### EXERCISES
a) Using the text on cold frames, answer these short questions.
(i) What absorbs the sunlight that comes in through the clear glass?
(ii) Where was the old window in its frame bought?
(iii) What kind of thermometer does the text say not to get?
b) Decide whether each statement below agrees with the text on cold frames, replying yes or no and quoting the words that settle it.
(i) Glass lets infrared radiation pass through it.
(ii) The inside of the frame was painted white.
(iii) Cold frame kits are hard to find.

### PAGE EXCERPT

● ● ● ● ●

Cold frames work by the same principles as greenhouses. Sunlight comes in through the clear glass and is absorbed by the soil and plants. This warms up the soil and other materials in the greenhouse, which then emit infrared radiation, which is felt by both us and plants as heat. The neat part is that although glass is transparent to visible light, it’s not transparent to infrared radiation, so the infrared radiation is trapped inside the greenhouse and helps keep the plants and soil warm. The walls and ceiling of the greenhouse also protect the plants from the cold winds outside.

There are plenty of cold frame kits available, but I decided to go even cheaper and bought an old window in its frame from the Seattle ReStore. I gave this a few upgrades, like a new coat of paint and a sturdy handle for opening the window. I chose white paint for the inside of the frame, to reflect the sunlight and make it nice and bright inside. I painted the outside with black paint, in the hope that it will help the frame stay warm by absorbing any surrounding light. Also, those were the colors of exterior paint I already had around the house. I’m still not sure about the soundness of my color choices, since black on the inside would also have the advantage of absorbing sunlight and radiating it as heat.

I also bought a thermometer to keep track of the temperature inside the cold frame. If you’re tempted to make your own cold frame, learn from my mistakes; don’t get a thermometer that attaches with a suction cup to the window. It will fall down on your plants. On that note, does anyone have a recommendation for a small, sturdy outdoor thermometer?

● ● ● ● ●

### DATA SECTION
O -0.733 -16.618 -0.927
O 0.729 -8.23 -0.821
O -2.126 -5.719 -0.666
O 1.419 -4.537 -0.641
Ir -5.249 -9.198 -0.045

Ir in place of one O atom (Ir4La21O35, charge +1), loosely relaxed in r2SCAN:
60
Lattice="0 0 -10.2521 5.3051 -9.1887 0 -5.3051 -9.1887 0" pbc="T T T"
Ir -0.002 -18.358 -10.186
O -1.409 -13.8 -9.673
O 2.123 -12.654 -9.504
O -0.777 -10.136 -9.549
O -4.094 -7.67 -9.303
O 0.702 -1.741 -9.256
O 3.587 -8.893 -8.883
La -0.898 -15.814 -8.659
La -0.034 -12.205 -8.552
La 0.921 -8.523 -8.557
La -2.618 -5.716 -8.587
La 1.628 -4.054 -8.632
La 3.689 -11.287 -8.374
La -2.765 -9.568 -8.443
O 1.699 -6.303 -7.973
O -0.732 -4.37 -7.911
O -1.2 -7.57 -7.845
O -2.149 -11.854 -7.514
O 1.368 -10.617 -7.491
O 0.599 -14.371 -7.437
Ir -0.072 -6.069 -6.879
Ir 3.639 -8.578 -6.791
O -3.029 -9.584 -6.087
O 3.874 -11.124 -6.006
O -1.932 -5.828 -5.855
O 1.153 -4.586 -5.944
O 0.62 -7.787 -5.845
La -2.461 -11.849 -5.19
La 1.656 -10.304 -5.226
La 2.475 -6.442 -5.187
La 1.01 -14.582 -5.123
La -5.093 -9.362 -5.025
La -1.591 -8.09 -5.015
La -0.867 -3.802 -4.934
O 3.269 -8.615 -4.615
O -1.145 -13.743 -4.383
O -0.652 -10.488 -4.38
O 1.889 -12.545 -4.326
O -3.948 -7.462 -4.129
O 0.837 -2.174 -4.052
Ir 0.026 -12.236 -3.386
O 2.101 -6.55 -2.833
O -1.422 -7.793 -2.67
O -0.766 -4.075 -2.596
O 0.693 -13.993 -2.392
O -1.839 -11.943 -2.413
O 1.205 -10.741 -2.442
La 2.753 -8.737 -1.941
La -1.685 -14.227 -1.725
La -3.691 -7.177 -1.749
La 0.883 -2.42 -1.713
La 2.534 -12.661 -1.56
La -0.899 -9.83 -1.623
La -0.005 -6.14 -1.604
O -3.526 -9.448 -1.05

● ● ● ● ●

### ANSWERS TO THE TASKS
a)
(i) The soil and plants.
(ii) The Seattle ReStore.
(iii) One that attaches with a suction cup to the window.

b)
(i) No: "it’s not transparent to infrared radiation"
(ii) Yes: "I chose white paint for the inside of the frame"
(iii) No: "There are plenty of cold frame kits available"